For 25 of of his 62 years Yasser Arafat has been the leader of the Palestine Liberation Organisation. The world has come to associate the full-lipped, bearded face topped by the traditional black and white checkered keffiyeh, with the Palestinian cause.

Even those people who claim to have little or no interest in politics recognise his picture and his name, in many cases better than they would politicans of their own governments.

Arafat has weathered many political storms in his long career. But the signing of the peace deal with Israel must count as the most critical of them all. Even before the PLO chairman left Tunis for Washington and the historic signing, riots in Gaza and the West Bank had erupted and the death toll continues to rise.

Opposition to the deal includes more than 10 Palestinian groups, ranging from the Islamic resistance movement Hamas to the left wing Democratic Front for the Liberation of Palestine (DFLP). Several leading lights have resigned from the PLO executive committee and have publicly contested the terms of the agreement.

Meanwhile, in the refugee camps in Lebanon and Jordan there is a sense of betrayal. Yasser Abed Rabbo, head of the PLO's information office has said that under the terms of the peace accord Palestinians who fled the West Bank and Gaza in 1967 and their descendants, would be allowed to return. Such a return could involve as many as a million people.

However, there has been no mention of the much larger numbers of Palestinians who fled the country in 1948 after the state of Israel was declared and, understandably, these refugees are concerned about exactly where the deal with Israel will leave them. Israel denies it has reached any agreement involving refugee returns at this stage.

Arafat has been criticised, even by those close to him, for the haste involved in signing the accord with Israel. In a recent statement Suleiman Najab, a member of the PLO executive committee who voted in favour of the the peace agreement conceeded he personally felt the operation had been conducted in something of a rush. "We should first secure Arab agreement and backing through an emergency summit.

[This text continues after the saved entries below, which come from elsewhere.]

1. HCHO(a) → CH₂(a) + O(a) on the Si-terminated (110) face of Mo₃Si: r2SCAN+rVV10//rev-vdW-DF2 (remark: not checked against measurements) energy of reaction with all species adsorbed separately -0.85 eV
2. one Li atom adsorbed on 2% biaxially tensile-strained free-standing pristine monolayer h-BN, at the saddle point for penetration through the sheet: r2SCAN+rVV10 sheet distortion energy (E_dist) 4.02 eV
3. a-In–Ga–Zn–O with cation ratio In:Ga:Zn = 1:3:2, O atom (bonded to 2 In and 1 Ga; to 2 In, 1 Ga and 1 Zn without the defect; 3.18 Å from the defect) at interstitial H (charge -1; as a hydroxyl; nearest metals Ga at 2.5 Å, Zn at 2.5 Å, Ga at 2.6 Å, In at 3.0 Å and Zn at 3.4 Å): LAK on r2SCAN geometries (remark: such values missed their lab check; a learned potential made the glass; metals trap two of the electrons, and in HSE06 such forms are almost never as stable as charge +1) ¹⁷O C_Q 4.92 MHz
4. Al interstitial in a-Ta₃₆Si₁₄N₅₀, starting positions at the largest voids, after relaxation, mean over sites: PBEsol on r2SCAN geometries (remark: not checked against measurements; a learned potential made the glass; the glass settled further at some sites) solution energy relative to bulk Al -0.78 eV
5. clean (0001) surface of ruthenium, reaction Ru(tmm)(CO)3 → C7H5O3Ru* + H* (by C-H scission; Ru(tmm)(CO)3 = tricarbonyl(trimethylenemethane)ruthenium) at a full inhibitor layer of ethanol (bound by EtOH → C2H5O* + ½ H2; 5.7 per nm²), supercell area 1.57 nm², p_gas = 10 Pa: transition-state theory on optB88-vdW//r2SCAN+rVV10 (remark: not checked against measurements; an unconfirmed saddle; assumes that the H is carried off; the inhibitors move aside, over an unknown barrier; with estimated vibrations) common logarithm of the net per-site reaction rate in s⁻¹ at 150 °C, competition from other reactions ignored -10.4, common logarithm of the net per-site reaction rate in s⁻¹ at 250 °C, competition from other reactions ignored -8.6, common logarithm of the net per-site reaction rate in s⁻¹ at 350 °C, competition from other reactions ignored -7.4
6. amorphous InGaZnO4, Zn atom (bonded to 4 O; to 5 O without the defect; 3.50 Å from the defect) at an O vacancy (charge 0; the missing O was bonded to 1 In, 1 Ga and 2 Zn; nearest metals Ga at 1.5 Å, Zn at 1.7 Å, In at 2.3 Å, Zn at 2.6 Å and Zn at 3.3 Å): LAK on r2SCAN geometries (remark: such values missed their lab check; a learned potential made the glass) ⁶⁷Zn quadrupole coupling C_Q (eQV_zz/h) -29.5 MHz
7. the gas-phase dissociative electron attachment e⁻ + SiHMe2Cl → SiMe2Cl⁻ + H: B2GP-PLYP-D3(BJ)//ωB97X-D3(BJ) (remark: not checked against measurements) thermodynamic threshold (T = 0 K) 2.45 eV
8. AlN(0001), with NH2 on three in four of the top Al atoms and NH3 on the rest, surface N atom (bonded to 3 H and Al; donating an H bond to F, donating 3 H bonds to N; level with the adsorbate-free surface's top heavy atom) beside reacted XeF2 (split into Xe (with no bond to the surface), F (with no bond to the surface) and F (on Al)), coverage 1.00 per nm²: r2SCAN+rVV10 (remark: the slab has an unscreened polarization field; other products may be lower) minimum N–H bond length 1.02 Å, distance from N to its farthest bonded H neighbor 1.06 Å, d(N–Al) 1.91 Å, donated H-bond length (H···F) 1.54 Å, H-to-acceptor separation in the shortest hydrogen bond donated to nitrogen 1.79 Å
9. methylated a-SiO₂ representing SiOCH, with surface densities of 2.8 nm⁻² for Si-CH₃ and 1.4 nm⁻² for OH, reaction C-H* + RuO4 → C-(RuO4·H)* at a full inhibitor layer of HCOOH (bound by HCOOH + OH* → CHO2* + H2O; 1.4 per nm²), in-plane cell area 1.45 nm²: ωB97M-V//r2SCAN+rVV10 (remark: not checked against measurements; its electronic state is in doubt; one patch of a glass that a learned potential made; the slab may have a lower form) apparent barrier (transition state vs. separated reactants) 0.82 eV, barrier height measured from the adsorbed state 1.36 eV, change in transition-state energy due to the inhibitor (inhibited − uninhibited, most favorable site on each) 0.03 eV
10. wurtzite GaN (P6₃mc), Pd-for-Ga substitution (Pd_Ga), charge-state-specific ground-state geometry: DD-r2SCAN (remark: not checked against measurements) lowest eigenvalue of the elastic dipole tensor in charge state +1, with the Fermi level at the VBM (positive for lattice expansion) -0.3 eV, second-largest principal value of the elastic dipole tensor P_ij at q = +1 with the Fermi level at the valence band edge (positive sign for expansion) 9.6 eV, elastic dipole tensor, max. principal value (q = +1, E_F at VBM, > 0 for expansion) 9.6 eV
11. polar orthorhombic (Pca21) HfO2 with In on 6.25% of the cation sites and compensating vacancies on 1.56% of the O sites, (111) film at +2% biaxial strain, one quasi-random Hf30In2O63 cell: r2SCAN meta-GGA (remark: not checked against measurements) cell length a 5.304 Å, lattice constant b 5.081 Å, c lattice parameter 5.102 Å
12. gas-phase dissociative electron attachment e⁻ + SnMe(SiH3) → SnMe + SiH3⁻: ωB97M-V//ωB97X-D3(BJ) (remark: not checked against measurements) thermodynamic threshold (T = 0 K) 0.75 eV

This would be more in harmony with our pan-Arab commitments and with agreements we have made with our Arab brothers", he observed.

Negotiations with Arab states are all very well in theory but in practise have consistently proved unsatisfactory. Ultimately, the Palestinians had to sort out the best deal they could get for themselves and while Yasser Arafat cannot claim to speak for all Palestinians everywhere, as chairman of the mainstream movement Fatah, he is empowered to speak for the majority.

If the haste of striking an agreement with Israel is unseemly, it is no more so than the 40-odd years of enduring suspicion, oppression and fear that has existed throughout Israel and the Occupied Territories.

The terms of the deal are not and can never be perfect for both sides but the signing of the accord has opened up a pathway that for years looked as if it would forever remain impassable. Much credit must be given to Yasser Arafat for his part in the achievement. By June next year, elections for a Palestine National Council are to be held. If he wants to lead the embryonic Palestinian state he will be required to stand for election.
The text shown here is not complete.